Fixes: http://tracker.ceph.com/issues/23547
Signed-off-by: Casey Bodley <cbodley@redhat.com>
src/rgw/rgw_rados.cc

index 0fb6bdab765c18efc199f0cc49004c77710cb6ea..3b7034bc5b6f22f5927800f00aeeb68ff5d3fbf6 100644 (file)
@@ -7489,12 +7489,44 @@ bool RGWRados::aio_completed(void *handle)
   return c->is_safe();
 }
 
+// PutObj filter that buffers data so we don't try to compress tiny blocks.
+// libcurl reads in 16k at a time, and we need at least 64k to get a good
+// compression ratio
+class RGWPutObj_Buffer : public RGWPutObj_Filter {
+  const unsigned buffer_size;
+  bufferlist buffer;
+ public:
+  RGWPutObj_Buffer(RGWPutObjDataProcessor* next, unsigned buffer_size)
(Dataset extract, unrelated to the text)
Simulation summary

At the r2SCAN meta-GGA level, BaGaSn [P-6m2] shows a formation energy from the elements of -0.68 eV atom⁻¹. At the r2SCAN+D4 level, Zr3Rh2IrBi3 [Cc] shows a formation energy from the elements of -0.81 eV atom⁻¹. According to r2SCAN+U, Ac2CrMoO6 [P2_1/m] has a formation energy from the elements of -3.05 eV atom⁻¹. At the r2SCAN+D4 level, P5N5Cl10 [P1] shows a formation energy from the elements of -0.76 eV atom⁻¹. As measured, P4N4Cl8 (phase not stated) has a formation enthalpy of -259.2 kcal/mol (relative to white phosphorus). According to r2SCAN+rVV10, BaPb2Cl6 [P3] has a formation energy from the elements of -1.97 eV atom⁻¹. According to r2SCAN meta-GGA, Lu2WO6 [P-31c] has a formation energy from the elements of -3.19 eV atom⁻¹. At the DFT (PBE) level, lithium tetraborate (Li2B4O7) [C2] shows a formation energy from the elements of -2.34 eV atom⁻¹. When Li2B4O7 (I41cd) is measured, the formation enthalpy is -804 kcal/mol (298 K). According to r2SCAN meta-GGA, CsTl4F5 [P-1] has a formation energy from the elements of -2.03 eV atom⁻¹. At the r2SCAN meta-GGA level, PtGeSe [Pca2_1] shows a formation energy from the elements of -0.62 eV atom⁻¹. According to r2SCAN meta-GGA, YbCuGe [P6_3/mmc] has a formation energy from the elements of -0.61 eV atom⁻¹. At the r2SCAN+rVV10 level, Ca6PtO8 [Fm-3m] (NSP calculation) shows a formation energy from the elements of -2.80 eV atom⁻¹. At the r2SCAN meta-GGA level, Rb2La2Ti3O10 [I4/mmm] shows a formation energy from the elements of -3.30 eV atom⁻¹. According to r2SCAN+rVV10, NaCl-type holmium bismuthide has a formation energy from the elements of -1.10 eV atom⁻¹. When it is measured, the formation enthalpy is -224 kJ/mol, or -1.161 eV/atom (powder, 298 K, high-temperature direct synthesis calorimetry). According to BEEF-vdW, LiBaCl3 [Ama2] has a formation energy from the elements of -2.43 eV atom⁻¹. According to DFT (PBE), NaBaNbO4 [I-4] has a formation energy from the elements of -2.58 eV atom⁻¹. At the r2SCAN meta-GGA level, ordered Hf0.5Ti0.5Co3BeB [P6/mmm] (NSP calculation) shows a formation energy from the elements of -0.32 eV atom⁻¹. At the DFT (PBE) level, petedunnite (CaZnSi2O6) [C2/c] shows a formation energy from the elements of -2.60 eV atom⁻¹. At the PBE+U level, MnV2O5 [C2/c] shows a formation energy from the elements of -2.36 eV atom⁻¹. At the r2SCAN meta-GGA level, Ag2SrSiTe4 [I222] shows a formation energy from the elements of -0.57 eV atom⁻¹. According to r2SCAN meta-GGA, LaHfN3 [Pmmn] has a formation energy from the elements of -1.31 eV atom⁻¹. According to r2SCAN meta-GGA, lithium niobate (LiNbO3) [I4/mcm] has a formation energy from the elements of -2.57 eV atom⁻¹. Experiment gives LiNbO3 (rhombohedral, R3c) a formation enthalpy of -1342 kJ/mol (powder, 298 K, oxide melt solution calorimetry with thermochemical cycle). At the r2SCAN meta-GGA level, NiTaReO6 [P4_2nm] shows a formation energy from the elements of -2.10 eV atom⁻¹. At the r2SCAN meta-GGA level, Lu2NbO5(OH) [P2_1/c] shows a formation energy from the elements of -3.15 eV atom⁻¹. At the r2SCAN+D4 level, Si3H3OBr7·2H2O [P1] shows a formation energy from the elements of -0.89 eV atom⁻¹.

+    : RGWPutObj_Filter(next), buffer_size(buffer_size) {
+    assert(isp2(buffer_size)); // must be power of 2
+  }
+
+  int handle_data(bufferlist& bl, off_t ofs, void **phandle, rgw_raw_obj *pobj,
+                  bool *again) override {
+    if (*again || !bl.length()) {
+      // flush buffered data
+      return RGWPutObj_Filter::handle_data(buffer, ofs, phandle, pobj, again);
+    }
+    // transform offset to the beginning of the buffer
+    ofs = ofs - buffer.length();
+    buffer.claim_append(bl);
+    if (buffer.length() < buffer_size) {
+      *again = false; // don't come back until there's more data
+      return 0;
+    }
+    const auto count = p2align(buffer.length(), buffer_size);
+    buffer.splice(0, count, &bl);
+    return RGWPutObj_Filter::handle_data(bl, ofs, phandle, pobj, again);
+  }
+};
+
 class RGWRadosPutObj : public RGWHTTPStreamRWRequest::ReceiveCB
 {
   CephContext* cct;
   rgw_obj obj;
   RGWPutObjDataProcessor *filter;
   boost::optional<RGWPutObj_Compress>& compressor;
+  boost::optional<RGWPutObj_Buffer> buffering;
   CompressorRef& plugin;
   RGWPutObjProcessor_Atomic *processor;
   RGWOpStateSingleOp *opstate;
@@ -7542,7 +7574,9 @@ public:
     if (plugin && src_attrs.find(RGW_ATTR_CRYPT_MODE) == src_attrs.end()) {
       //do not compress if object is encrypted
       compressor = boost::in_place(cct, plugin, filter);
-      filter = &*compressor;
+      constexpr unsigned buffer_size = 512 * 1024;
+      buffering = boost::in_place(&*compressor, buffer_size);
+      filter = &*buffering;
     }
     return 0;
   }
@@ -7616,6 +7650,11 @@ public:
     return 0;
   }
 
+  int flush() {
+    bufferlist bl;
+    return put_data_and_throttle(filter, bl, ofs, false);
+  }
+
   bufferlist& get_extra_data() { return extra_data_bl; }
 
   map<string, bufferlist>& get_attrs() { return src_attrs; }
@@ -8051,6 +8090,10 @@ int RGWRados::fetch_remote_obj(RGWObjectCtx& obj_ctx,
   if (ret < 0) {
     goto set_err_state;
   }
+  ret = cb.flush();
+  if (ret < 0) {
+    goto set_err_state;
+  }
   if (compressor && compressor->is_compressed()) {
     bufferlist tmp;
     RGWCompressionInfo cs_info;